TEAM Against Weeds

TEAM Against Weeds

TEAM Against Weeds. I’m Greg Martin with today’s Line On Agriculture.

It takes a team effort to successfully battle invasive noxious weeds in Oregon. That's the message for this year's Invasive Weed Awareness Week as proclaimed by Governor Kulongoski. Oregon Invasive Weed Awareness Week is May 17-22. Together Everyone Achieves More or TEAM is the theme for this year's Weed Awareness Week. That awareness has grown over the years as more partners join the effort to fight invasive plant species.

BUTLER:  Noxious weeds do not respect ownership boundaries or natural resource boundaries. To be effective, we all need to work together.

Tim Butler is supervisor of the Oregon Department of Agriculture's Noxious Weed Program. Conservatively, annual damage caused by noxious weeds in Oregon exceeds 100 million dollars. Early detection and rapid response is the most effective strategy to keep introductions from establishing. But that will always take funding- a challenging issue during tough economic times.

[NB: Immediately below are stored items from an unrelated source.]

DFT results

| compound | symmetry | system | method | remark | result | expt. |
|---|---|---|---|---|---|---|
| orthorhombic Zr4CN | Cmmm, #65 | biaxially strained by +2% in the (010) plane, cell otherwise fixed | PET-OMAD-S (machine-learned potential) | without LO-TO splitting | ω_max(Γ) 597 cm-1 | - |
| hexagonal Sr2PdAgP2 | P-6m2, #187 | - | PET-OMat-S (machine-learned potential) | - | formation energy per atom -0.9 eV per atom | - |
| tetragonal ordered Mg0.25Zn0.75O | P-4m2, #115 | (001) plane strained biaxially by +2% | r2SCAN | - | calculated minimum direct band gap 1.668 eV | Mg0.25Zn0.75O (alloy, wurtzite, P63mc): band gap = 3.8 eV (film, 300 K, optical absorption) |
| orthorhombic B2NP | Pmn21, #31 | - | HSE06 | - | calculated minimum direct band gap 1.734 eV | - |
| tetragonal CrCoPd2 | P4/mmm, #123 | - | HSE06 | doubtful: it relaxed to a cell whose proportions differ from the given one's by over 8% | average volume per atom 15 Å^3/atom | - |
| monoclinic B2Al2PSb2As | C2, #5 | - | PBEsol | - | bulk modulus B 86 GPa | - |
| cubic Lu4C3 | I-43d, #220 | - | r2SCAN | without LO-TO splitting | ω_max(Γ) 567 cm-1 | - |
| FeTaF6 | Fm-3m | -2% uniaxial strain along [001] | r2SCAN | doubtful: the run may have ended in a false, metastable or unconverged electronic or spin state | lowest ω_opt(Γ) (< 0 if imaginary) -903.4 cm-1 | - |
| Cd5HgS4Te2 | P3m1 | - | HISS | - | average volume per atom 28 Å^3/atom | - |
| TiSn2Se6 | P-31m | - | r²SCAN+D3(BJ) | - | average volume per atom 25 Å^3/atom | - |
| orthorhombic MgCuZn | Imma, #74 | - | PBEsol | - | electron-phonon coupling constant λ 0.197; mean free path of electrons at 300 K 25.61 nm | - |
| cubic Gd3ScO | Pm-3m, #221 | - | PBEsol | not the ground state | net spin moment 4.3 μB/atom | - |
| 6H-SiC | - | biaxially strained by +3% in the (11-20) plane, cell otherwise fixed | PBEsol | - | energy difference ΔE with respect to the unstrained lattice 31.73 meV atom⁻¹; mean in-plane stress σ∥ (positive = tensile) 15.45 GPa | - |
| cubic KRb2P | Fm-3m, #225 | - | HSE06 | - | me* 0.17 m₀ | - |
| monoclinic YScInN3 | P2/m, #10 | - | MACE-MPA-0 (machine-learned potential) | - | lowest ω_opt(Γ) (< 0 if imaginary) 79.36 cm-1 | - |
| orthorhombic Sr2Au | Pnnm, #58 | - | PBEsol | - | average volume per atom 40 Å^3/atom | - |
| monoclinic K2H2SSe | Pm, #6 | - | SevenNet-l3i5 (machine-learned potential) | without LO-TO splitting | ω_max(Γ) 2703 cm-1 | - |
| trigonal Y3AsTe2 | P-3m1, #164 | biaxially strained by +1.5% in the (0001) plane, cell otherwise fixed | HSE06 | without LO-TO splitting | ω_max(Γ) 202 cm-1 | - |
| orthorhombic Cu3AsS4 | Pmn21, #31 | - | r2SCAN | without LO-TO splitting | ω_max(Γ) 348 cm-1 | - |
| TlAsF6 | R-3 | -3% biaxial strain in the (11-20) plane | r2SCAN | - | lowest ω_opt(Γ) (< 0 if imaginary) 44.57 cm-1; average high-frequency dielectric constant 2.432; orientationally averaged refractive index in the long-wavelength limit 1.559 | - |
| orthorhombic Co2N | Pnnm, #58 | (001) plane strained biaxially by +0.8% | HSE06 | - | lowest ω_opt(Γ) (< 0 if imaginary) 126.8 cm-1 | - |
| Sn2TiTe6 | P-3m1 | - | r²SCAN+rVV10+SOC | - | density of states N(E) averaged over approximately EF ± 0.2 eV 0.389 states/eV per atom | - |
| SnPtSe4 | Imma | - | evGW0@r²SCAN | - | calculated minimum direct band gap 1.095 eV | - |
| La4Y4BiSb3 | I4mm | - | HSE06 | - | average volume per atom 32 Å^3/atom | - |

BUTLER: It's kind of the old adage of pay me now or pay me later. We don't want to be in a situation of looking back ten years from now and saying, I wish we would've got on top of this problem because now it's costing the state millions and possibly billions of dollars in the long run.

To get the best bang for the buck, cooperative management between state, federal, and county entities along with private landowners has been a winning formula in eradicating new weed species or controlling those that have established. Weed Awareness Week pays tribute to that team effort. Butler says to successfully control invasive weeds in Oregon, it takes the cooperation of everyone.

BUTLER: If you let one infestation go without being treated, it continues to be a seed source to spread to other areas.

Butler says outreach and education play a big role in weed control. There has been a continued effort to get the word out to the public about being partners in fighting weeds.

BUTLER: The importance of maintaining these efforts of us all working together to be effective in preventing, up front, invasion of noxious weeds and controlling the infestations that we currently have.

That’s today’s Line On Agriculture. I’m Greg Martin on the Northwest Ag Information Network.